_Exercise directions_:
Check each line of the entries for "another" and report the ones that have it.

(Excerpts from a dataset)
┄┄┄┄┄┄┄┄┄┄┄┄┄┄┄┄┄┄┄┄

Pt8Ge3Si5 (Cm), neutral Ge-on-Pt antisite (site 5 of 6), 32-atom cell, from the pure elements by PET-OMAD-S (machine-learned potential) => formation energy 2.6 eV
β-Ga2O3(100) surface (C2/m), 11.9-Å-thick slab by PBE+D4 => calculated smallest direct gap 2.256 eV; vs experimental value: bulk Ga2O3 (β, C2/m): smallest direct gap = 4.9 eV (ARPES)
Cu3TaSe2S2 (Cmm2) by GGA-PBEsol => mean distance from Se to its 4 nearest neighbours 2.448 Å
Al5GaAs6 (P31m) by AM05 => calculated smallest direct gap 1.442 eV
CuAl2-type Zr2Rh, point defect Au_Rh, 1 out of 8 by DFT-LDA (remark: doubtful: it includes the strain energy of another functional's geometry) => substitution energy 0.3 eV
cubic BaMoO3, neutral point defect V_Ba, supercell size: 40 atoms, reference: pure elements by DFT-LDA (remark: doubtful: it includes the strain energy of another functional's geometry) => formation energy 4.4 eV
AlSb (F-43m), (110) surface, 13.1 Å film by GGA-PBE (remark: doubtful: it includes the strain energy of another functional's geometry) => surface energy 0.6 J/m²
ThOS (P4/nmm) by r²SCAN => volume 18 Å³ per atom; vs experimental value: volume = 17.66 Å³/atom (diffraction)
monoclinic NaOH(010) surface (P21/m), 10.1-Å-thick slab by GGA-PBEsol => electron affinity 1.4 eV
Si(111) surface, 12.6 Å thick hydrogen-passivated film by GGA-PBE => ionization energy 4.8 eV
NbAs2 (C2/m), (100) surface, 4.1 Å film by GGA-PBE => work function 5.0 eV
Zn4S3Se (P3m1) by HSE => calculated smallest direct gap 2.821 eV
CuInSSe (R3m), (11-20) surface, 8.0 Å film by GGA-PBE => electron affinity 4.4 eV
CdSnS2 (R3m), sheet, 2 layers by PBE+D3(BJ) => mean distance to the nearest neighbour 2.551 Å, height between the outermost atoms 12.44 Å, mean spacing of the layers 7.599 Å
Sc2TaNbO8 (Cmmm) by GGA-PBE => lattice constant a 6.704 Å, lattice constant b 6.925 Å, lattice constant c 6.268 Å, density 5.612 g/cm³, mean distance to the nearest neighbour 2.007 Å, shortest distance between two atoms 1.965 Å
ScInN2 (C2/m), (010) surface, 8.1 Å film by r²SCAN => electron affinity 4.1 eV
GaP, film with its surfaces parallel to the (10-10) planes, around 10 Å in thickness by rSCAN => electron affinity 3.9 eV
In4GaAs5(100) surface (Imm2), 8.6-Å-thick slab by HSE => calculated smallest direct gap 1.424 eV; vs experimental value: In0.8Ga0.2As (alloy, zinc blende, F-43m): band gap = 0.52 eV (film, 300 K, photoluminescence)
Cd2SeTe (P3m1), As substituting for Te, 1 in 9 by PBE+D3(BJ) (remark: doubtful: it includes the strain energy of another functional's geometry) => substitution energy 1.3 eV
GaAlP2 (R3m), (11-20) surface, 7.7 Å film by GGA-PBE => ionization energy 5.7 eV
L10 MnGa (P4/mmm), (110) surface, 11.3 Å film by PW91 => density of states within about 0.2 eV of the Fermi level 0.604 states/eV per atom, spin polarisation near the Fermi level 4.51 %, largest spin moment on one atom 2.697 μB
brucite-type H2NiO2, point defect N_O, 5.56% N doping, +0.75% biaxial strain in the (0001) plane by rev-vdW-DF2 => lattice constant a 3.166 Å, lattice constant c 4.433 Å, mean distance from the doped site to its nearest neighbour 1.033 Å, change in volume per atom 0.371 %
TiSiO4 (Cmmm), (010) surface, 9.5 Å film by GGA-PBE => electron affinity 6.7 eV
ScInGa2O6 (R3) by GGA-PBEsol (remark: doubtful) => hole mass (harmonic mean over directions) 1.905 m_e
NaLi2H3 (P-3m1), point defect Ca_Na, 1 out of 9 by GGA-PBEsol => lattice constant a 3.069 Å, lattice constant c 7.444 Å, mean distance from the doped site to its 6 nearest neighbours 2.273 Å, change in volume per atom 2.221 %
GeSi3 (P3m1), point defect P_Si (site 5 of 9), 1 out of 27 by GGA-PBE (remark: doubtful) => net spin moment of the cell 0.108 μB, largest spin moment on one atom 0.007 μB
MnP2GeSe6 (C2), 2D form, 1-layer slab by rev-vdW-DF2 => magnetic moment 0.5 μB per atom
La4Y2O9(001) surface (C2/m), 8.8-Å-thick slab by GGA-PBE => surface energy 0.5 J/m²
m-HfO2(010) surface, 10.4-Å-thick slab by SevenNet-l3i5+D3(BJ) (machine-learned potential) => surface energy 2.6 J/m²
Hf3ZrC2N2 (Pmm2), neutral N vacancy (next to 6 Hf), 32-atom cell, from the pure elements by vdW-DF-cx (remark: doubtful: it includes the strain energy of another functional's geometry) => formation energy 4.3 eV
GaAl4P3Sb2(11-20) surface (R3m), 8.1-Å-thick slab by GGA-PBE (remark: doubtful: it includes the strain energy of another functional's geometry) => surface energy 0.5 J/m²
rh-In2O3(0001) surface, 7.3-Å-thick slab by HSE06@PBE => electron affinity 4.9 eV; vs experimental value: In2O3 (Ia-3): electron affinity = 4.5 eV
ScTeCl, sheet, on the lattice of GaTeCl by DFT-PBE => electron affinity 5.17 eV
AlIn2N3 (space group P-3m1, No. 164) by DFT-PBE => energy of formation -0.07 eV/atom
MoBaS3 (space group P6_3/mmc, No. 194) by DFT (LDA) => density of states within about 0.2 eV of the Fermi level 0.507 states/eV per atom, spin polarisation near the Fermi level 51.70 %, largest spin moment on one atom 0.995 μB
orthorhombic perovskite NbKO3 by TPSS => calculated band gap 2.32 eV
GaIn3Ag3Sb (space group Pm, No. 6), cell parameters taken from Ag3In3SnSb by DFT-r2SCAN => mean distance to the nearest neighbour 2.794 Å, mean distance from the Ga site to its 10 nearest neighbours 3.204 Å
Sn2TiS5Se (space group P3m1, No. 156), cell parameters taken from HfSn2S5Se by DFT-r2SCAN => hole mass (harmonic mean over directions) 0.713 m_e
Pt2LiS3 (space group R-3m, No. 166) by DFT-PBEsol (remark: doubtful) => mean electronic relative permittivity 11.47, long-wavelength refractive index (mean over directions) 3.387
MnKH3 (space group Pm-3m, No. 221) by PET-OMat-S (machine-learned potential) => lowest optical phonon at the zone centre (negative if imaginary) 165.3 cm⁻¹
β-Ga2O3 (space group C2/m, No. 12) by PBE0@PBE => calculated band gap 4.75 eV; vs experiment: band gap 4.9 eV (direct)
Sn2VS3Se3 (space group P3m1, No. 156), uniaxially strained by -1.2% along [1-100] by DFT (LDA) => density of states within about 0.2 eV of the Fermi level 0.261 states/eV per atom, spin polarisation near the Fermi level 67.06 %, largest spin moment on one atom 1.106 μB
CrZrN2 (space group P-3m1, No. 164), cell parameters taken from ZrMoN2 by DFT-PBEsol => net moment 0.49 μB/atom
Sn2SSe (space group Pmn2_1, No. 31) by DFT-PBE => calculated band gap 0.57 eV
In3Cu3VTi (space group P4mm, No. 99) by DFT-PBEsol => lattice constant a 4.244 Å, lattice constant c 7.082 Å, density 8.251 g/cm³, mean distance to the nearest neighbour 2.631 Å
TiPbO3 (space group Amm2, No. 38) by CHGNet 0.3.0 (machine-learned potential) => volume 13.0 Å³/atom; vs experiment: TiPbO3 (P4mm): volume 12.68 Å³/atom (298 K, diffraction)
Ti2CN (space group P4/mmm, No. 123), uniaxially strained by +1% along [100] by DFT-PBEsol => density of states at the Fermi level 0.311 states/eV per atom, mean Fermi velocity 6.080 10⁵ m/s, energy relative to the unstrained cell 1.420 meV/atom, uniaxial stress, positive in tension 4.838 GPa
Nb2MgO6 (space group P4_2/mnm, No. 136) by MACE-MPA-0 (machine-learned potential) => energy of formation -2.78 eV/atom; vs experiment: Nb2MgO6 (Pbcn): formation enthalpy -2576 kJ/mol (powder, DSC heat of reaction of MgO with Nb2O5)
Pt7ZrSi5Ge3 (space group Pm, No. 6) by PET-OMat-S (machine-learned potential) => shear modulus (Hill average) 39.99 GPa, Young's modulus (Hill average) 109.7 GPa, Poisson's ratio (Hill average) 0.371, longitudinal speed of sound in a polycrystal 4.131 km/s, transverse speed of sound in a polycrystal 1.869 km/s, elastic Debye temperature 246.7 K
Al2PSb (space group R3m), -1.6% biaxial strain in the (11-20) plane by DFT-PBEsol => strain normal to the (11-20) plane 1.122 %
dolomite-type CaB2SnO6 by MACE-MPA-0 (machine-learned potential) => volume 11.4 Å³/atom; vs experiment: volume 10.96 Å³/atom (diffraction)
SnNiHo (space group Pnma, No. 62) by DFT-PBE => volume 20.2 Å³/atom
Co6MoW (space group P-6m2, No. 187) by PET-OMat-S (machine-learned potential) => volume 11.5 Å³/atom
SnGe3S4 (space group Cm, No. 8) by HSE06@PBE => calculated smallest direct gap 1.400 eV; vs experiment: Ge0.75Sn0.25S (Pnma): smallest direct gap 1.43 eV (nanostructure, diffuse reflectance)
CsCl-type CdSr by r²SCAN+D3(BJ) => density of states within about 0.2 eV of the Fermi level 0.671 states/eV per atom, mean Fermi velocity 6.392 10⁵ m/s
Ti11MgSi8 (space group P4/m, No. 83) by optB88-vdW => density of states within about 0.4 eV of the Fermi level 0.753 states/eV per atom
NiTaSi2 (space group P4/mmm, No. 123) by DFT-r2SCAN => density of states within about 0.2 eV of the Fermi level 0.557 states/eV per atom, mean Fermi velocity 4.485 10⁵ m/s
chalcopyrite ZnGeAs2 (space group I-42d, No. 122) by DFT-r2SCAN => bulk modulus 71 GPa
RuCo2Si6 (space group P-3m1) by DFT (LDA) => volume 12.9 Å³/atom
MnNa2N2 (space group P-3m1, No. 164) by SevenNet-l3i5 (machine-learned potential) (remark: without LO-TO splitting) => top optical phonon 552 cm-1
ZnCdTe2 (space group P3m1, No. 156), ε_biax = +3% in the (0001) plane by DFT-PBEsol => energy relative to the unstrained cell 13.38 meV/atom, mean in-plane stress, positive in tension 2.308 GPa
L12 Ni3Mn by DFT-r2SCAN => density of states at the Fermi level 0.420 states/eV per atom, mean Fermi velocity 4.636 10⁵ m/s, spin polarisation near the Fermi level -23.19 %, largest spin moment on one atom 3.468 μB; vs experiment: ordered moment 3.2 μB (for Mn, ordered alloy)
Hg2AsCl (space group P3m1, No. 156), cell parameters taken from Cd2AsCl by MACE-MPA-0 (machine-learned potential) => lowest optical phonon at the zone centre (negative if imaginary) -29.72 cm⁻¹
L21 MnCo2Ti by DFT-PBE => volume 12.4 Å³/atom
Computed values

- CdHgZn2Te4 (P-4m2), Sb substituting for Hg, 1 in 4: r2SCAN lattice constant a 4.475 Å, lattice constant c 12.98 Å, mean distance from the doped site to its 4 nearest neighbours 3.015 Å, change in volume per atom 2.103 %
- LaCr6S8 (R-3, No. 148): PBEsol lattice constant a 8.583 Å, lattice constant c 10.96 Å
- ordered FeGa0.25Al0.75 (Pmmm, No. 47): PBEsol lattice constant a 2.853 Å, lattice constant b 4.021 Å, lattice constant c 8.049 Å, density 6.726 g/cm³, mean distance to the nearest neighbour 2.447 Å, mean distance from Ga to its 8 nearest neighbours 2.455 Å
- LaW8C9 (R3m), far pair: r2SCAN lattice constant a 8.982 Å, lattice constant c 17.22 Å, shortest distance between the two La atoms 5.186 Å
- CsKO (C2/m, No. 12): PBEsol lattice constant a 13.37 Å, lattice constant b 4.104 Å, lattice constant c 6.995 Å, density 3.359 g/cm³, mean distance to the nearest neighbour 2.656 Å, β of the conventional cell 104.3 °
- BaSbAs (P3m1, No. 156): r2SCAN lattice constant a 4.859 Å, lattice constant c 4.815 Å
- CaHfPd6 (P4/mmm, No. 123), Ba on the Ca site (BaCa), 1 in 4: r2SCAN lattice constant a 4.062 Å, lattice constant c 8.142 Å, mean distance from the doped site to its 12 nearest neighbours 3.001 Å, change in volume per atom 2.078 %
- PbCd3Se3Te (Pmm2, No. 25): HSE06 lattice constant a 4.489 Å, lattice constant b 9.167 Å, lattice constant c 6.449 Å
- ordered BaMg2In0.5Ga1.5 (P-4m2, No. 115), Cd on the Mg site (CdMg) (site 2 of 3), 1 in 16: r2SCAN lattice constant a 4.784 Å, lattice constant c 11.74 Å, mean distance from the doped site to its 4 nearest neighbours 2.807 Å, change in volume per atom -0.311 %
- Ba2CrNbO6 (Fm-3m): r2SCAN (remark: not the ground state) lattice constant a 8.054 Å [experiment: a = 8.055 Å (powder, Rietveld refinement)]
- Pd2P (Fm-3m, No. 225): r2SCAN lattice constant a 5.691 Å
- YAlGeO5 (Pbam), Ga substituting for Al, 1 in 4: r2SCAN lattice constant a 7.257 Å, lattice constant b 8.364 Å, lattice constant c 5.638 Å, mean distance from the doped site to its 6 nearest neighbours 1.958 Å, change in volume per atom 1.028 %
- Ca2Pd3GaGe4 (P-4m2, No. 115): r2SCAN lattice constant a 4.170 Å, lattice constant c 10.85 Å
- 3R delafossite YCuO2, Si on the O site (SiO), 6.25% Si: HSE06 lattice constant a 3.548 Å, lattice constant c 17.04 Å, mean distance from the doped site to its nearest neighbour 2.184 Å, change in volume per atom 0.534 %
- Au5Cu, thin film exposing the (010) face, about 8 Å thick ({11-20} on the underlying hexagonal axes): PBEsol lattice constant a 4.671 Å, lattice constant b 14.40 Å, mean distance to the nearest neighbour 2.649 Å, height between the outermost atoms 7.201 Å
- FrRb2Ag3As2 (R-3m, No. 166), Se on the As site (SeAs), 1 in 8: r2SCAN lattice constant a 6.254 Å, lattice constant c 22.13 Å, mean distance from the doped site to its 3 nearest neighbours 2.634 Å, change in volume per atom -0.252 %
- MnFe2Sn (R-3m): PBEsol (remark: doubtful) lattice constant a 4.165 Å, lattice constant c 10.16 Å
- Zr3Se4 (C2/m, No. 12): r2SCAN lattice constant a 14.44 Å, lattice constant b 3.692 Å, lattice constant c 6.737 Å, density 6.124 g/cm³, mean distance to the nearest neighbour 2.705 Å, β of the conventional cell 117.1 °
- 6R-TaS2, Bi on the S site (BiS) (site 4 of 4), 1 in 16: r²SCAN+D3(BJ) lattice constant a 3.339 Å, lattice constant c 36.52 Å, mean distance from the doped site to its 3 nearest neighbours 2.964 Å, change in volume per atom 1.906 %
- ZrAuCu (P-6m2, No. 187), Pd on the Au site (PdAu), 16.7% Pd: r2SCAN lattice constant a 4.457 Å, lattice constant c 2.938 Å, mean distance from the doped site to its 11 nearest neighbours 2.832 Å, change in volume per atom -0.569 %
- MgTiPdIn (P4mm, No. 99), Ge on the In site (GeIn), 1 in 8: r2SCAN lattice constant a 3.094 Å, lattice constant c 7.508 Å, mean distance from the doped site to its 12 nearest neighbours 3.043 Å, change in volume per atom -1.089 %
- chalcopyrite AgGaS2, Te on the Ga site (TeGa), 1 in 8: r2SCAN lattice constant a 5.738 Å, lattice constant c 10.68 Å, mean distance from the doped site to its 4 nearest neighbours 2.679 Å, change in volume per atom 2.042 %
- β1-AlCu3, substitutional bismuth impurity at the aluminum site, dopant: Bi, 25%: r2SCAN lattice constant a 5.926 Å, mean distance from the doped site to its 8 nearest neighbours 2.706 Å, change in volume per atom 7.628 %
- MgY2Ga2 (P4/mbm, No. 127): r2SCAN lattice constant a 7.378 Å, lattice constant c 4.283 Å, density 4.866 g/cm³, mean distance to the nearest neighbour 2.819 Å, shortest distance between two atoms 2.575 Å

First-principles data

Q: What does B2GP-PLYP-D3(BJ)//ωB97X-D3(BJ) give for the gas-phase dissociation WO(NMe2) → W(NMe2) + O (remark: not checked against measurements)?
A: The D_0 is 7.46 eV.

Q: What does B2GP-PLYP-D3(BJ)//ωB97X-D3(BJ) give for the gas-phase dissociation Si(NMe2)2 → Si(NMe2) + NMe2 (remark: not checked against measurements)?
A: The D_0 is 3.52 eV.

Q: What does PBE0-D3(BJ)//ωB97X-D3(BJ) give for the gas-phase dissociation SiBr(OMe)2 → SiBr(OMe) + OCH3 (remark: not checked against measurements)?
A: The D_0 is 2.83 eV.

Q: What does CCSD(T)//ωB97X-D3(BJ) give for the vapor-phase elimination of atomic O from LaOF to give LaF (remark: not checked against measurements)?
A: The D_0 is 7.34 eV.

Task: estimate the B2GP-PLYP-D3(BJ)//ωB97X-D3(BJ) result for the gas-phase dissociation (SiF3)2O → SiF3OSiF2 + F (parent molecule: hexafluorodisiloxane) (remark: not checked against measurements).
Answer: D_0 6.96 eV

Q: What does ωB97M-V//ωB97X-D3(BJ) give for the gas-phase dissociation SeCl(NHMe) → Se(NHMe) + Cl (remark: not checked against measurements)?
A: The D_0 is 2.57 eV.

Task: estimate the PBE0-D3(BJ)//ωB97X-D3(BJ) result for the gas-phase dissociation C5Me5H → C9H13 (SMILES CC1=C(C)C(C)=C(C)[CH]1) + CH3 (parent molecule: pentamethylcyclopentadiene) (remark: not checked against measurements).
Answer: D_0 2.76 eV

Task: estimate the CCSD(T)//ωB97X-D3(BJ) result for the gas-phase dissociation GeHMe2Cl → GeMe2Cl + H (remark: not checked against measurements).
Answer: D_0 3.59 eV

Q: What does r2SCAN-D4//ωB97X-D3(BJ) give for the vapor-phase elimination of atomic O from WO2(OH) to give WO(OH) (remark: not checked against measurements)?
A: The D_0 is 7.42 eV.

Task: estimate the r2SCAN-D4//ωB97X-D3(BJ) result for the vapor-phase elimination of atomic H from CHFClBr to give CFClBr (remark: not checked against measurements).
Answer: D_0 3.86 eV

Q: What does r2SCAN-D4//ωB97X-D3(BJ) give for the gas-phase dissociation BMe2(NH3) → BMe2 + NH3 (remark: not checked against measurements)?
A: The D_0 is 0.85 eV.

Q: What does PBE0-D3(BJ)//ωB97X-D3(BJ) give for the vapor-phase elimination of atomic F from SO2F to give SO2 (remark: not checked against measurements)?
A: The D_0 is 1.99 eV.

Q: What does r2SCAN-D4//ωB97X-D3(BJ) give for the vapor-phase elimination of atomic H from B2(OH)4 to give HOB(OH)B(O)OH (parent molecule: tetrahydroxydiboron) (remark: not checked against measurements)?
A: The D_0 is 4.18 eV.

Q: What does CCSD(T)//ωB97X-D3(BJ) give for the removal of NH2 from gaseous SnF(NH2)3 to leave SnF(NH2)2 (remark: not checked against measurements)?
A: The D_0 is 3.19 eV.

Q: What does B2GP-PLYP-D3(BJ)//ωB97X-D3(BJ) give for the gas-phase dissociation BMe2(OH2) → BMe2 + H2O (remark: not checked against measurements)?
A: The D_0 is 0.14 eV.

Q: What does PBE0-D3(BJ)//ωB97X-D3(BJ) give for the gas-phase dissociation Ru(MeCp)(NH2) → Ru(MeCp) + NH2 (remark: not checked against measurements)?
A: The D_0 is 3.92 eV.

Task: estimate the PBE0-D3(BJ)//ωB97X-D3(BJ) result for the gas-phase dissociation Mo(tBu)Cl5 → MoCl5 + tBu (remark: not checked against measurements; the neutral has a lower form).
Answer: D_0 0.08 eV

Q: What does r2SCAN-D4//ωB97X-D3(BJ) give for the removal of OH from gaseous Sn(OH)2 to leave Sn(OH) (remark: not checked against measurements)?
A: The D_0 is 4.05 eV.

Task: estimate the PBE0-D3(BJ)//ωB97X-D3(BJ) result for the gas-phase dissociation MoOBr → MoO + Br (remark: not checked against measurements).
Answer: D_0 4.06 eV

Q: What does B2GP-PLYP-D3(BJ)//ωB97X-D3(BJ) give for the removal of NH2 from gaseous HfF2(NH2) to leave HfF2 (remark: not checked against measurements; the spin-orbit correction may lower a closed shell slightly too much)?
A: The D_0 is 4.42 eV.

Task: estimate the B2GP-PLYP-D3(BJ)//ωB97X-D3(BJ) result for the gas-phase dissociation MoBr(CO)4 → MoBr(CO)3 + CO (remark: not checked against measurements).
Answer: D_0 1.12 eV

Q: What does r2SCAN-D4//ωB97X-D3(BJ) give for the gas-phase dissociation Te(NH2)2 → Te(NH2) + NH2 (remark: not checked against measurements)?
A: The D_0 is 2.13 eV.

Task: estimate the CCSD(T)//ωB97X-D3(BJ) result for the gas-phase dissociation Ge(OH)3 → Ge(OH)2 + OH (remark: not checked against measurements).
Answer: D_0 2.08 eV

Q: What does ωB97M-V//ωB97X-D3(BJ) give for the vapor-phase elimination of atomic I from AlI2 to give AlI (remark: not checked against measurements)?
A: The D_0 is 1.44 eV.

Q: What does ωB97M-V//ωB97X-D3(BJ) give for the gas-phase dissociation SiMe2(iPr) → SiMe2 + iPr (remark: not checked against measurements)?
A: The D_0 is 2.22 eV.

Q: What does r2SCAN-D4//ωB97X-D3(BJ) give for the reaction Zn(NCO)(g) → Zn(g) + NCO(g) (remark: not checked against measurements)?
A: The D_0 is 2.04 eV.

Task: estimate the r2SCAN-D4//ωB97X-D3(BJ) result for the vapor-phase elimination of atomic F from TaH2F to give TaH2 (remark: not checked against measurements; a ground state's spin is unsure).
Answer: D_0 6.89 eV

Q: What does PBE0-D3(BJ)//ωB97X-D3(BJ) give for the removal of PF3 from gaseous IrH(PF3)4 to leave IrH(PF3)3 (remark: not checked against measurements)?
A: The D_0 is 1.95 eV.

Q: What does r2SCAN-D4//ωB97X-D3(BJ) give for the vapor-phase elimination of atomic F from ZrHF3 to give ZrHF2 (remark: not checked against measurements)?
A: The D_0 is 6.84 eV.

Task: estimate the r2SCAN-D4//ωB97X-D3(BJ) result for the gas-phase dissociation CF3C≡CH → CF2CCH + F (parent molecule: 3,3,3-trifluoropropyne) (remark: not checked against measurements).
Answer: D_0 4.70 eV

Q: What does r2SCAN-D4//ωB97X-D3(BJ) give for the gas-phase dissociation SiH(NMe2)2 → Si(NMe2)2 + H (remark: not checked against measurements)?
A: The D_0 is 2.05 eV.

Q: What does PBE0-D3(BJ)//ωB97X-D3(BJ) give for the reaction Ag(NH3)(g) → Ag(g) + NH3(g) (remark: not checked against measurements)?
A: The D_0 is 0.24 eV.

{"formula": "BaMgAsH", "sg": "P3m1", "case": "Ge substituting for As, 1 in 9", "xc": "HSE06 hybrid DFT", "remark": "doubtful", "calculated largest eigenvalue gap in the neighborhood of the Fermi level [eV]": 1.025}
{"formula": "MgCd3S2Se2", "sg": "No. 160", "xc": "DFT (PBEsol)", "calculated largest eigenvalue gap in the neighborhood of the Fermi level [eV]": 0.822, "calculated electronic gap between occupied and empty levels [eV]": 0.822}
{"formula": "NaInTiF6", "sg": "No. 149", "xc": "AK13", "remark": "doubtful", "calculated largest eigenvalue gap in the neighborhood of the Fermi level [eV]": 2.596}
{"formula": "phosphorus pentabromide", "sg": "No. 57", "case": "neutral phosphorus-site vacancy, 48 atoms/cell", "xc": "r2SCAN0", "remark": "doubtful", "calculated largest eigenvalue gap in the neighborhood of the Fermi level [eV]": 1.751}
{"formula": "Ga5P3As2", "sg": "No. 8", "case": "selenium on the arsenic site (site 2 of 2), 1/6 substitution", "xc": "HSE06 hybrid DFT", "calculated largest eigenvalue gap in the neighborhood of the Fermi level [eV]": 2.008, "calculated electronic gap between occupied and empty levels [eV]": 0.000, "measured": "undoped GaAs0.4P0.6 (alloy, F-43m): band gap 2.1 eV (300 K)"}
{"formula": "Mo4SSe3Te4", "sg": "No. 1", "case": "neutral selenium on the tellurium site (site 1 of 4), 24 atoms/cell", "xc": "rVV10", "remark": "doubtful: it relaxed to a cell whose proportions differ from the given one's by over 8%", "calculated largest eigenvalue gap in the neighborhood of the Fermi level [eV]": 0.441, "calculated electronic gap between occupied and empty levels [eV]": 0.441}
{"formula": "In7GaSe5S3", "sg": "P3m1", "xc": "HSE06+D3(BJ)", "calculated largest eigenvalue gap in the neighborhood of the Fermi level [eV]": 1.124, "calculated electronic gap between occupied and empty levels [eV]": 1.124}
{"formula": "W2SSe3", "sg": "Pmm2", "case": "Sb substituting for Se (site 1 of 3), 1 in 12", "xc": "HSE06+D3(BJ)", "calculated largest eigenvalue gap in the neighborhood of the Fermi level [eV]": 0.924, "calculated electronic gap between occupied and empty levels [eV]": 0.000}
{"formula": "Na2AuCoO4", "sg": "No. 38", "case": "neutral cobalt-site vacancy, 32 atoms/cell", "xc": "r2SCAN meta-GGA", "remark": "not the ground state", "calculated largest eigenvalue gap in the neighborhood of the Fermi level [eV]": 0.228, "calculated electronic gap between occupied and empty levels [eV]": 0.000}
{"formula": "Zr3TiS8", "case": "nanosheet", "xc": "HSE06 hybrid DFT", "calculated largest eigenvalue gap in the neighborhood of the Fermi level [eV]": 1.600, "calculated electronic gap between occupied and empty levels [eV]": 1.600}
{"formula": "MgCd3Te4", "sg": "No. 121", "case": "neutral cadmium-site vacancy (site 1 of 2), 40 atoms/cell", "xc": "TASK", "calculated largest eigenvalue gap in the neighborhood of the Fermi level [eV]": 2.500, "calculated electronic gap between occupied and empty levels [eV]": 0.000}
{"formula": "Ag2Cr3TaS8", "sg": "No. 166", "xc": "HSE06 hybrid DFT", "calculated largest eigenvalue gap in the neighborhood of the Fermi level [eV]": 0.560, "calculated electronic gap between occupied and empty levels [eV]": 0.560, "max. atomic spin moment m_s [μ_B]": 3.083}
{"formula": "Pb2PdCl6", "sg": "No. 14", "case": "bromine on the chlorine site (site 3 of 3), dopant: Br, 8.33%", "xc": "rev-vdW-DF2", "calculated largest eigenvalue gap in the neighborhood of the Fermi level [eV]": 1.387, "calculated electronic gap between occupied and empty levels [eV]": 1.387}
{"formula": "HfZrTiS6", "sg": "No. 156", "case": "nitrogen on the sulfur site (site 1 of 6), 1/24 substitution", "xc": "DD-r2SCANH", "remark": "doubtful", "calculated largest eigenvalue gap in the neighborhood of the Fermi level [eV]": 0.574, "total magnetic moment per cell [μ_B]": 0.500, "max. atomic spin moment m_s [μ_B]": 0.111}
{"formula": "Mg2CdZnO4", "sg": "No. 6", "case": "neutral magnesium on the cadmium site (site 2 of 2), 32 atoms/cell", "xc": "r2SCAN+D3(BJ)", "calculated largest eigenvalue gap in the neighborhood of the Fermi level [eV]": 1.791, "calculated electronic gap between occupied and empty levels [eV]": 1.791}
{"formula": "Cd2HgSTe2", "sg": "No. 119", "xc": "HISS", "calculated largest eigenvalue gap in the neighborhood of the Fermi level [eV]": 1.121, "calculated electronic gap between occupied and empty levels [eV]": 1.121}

┄┄┄┄┄┄┄┄┄┄┄┄┄┄┄┄┄┄┄┄

_Response box_:
CuAl2-type Zr2Rh, point defect Au_Rh, 1 out of 8 by DFT-LDA (remark: doubtful: it includes the strain energy of another functional's geometry) => substitution energy 0.3 eV
cubic BaMoO3, neutral point defect V_Ba, supercell size: 40 atoms, reference: pure elements by DFT-LDA (remark: doubtful: it includes the strain energy of another functional's geometry) => formation energy 4.4 eV
AlSb (F-43m), (110) surface, 13.1 Å film by GGA-PBE (remark: doubtful: it includes the strain energy of another functional's geometry) => surface energy 0.6 J/m²
Cd2SeTe (P3m1), As substituting for Te, 1 in 9 by PBE+D3(BJ) (remark: doubtful: it includes the strain energy of another functional's geometry) => substitution energy 1.3 eV
Hf3ZrC2N2 (Pmm2), neutral N vacancy (next to 6 Hf), 32-atom cell, from the pure elements by vdW-DF-cx (remark: doubtful: it includes the strain energy of another functional's geometry) => formation energy 4.3 eV
GaAl4P3Sb2(11-20) surface (R3m), 8.1-Å-thick slab by GGA-PBE (remark: doubtful: it includes the strain energy of another functional's geometry) => surface energy 0.5 J/m²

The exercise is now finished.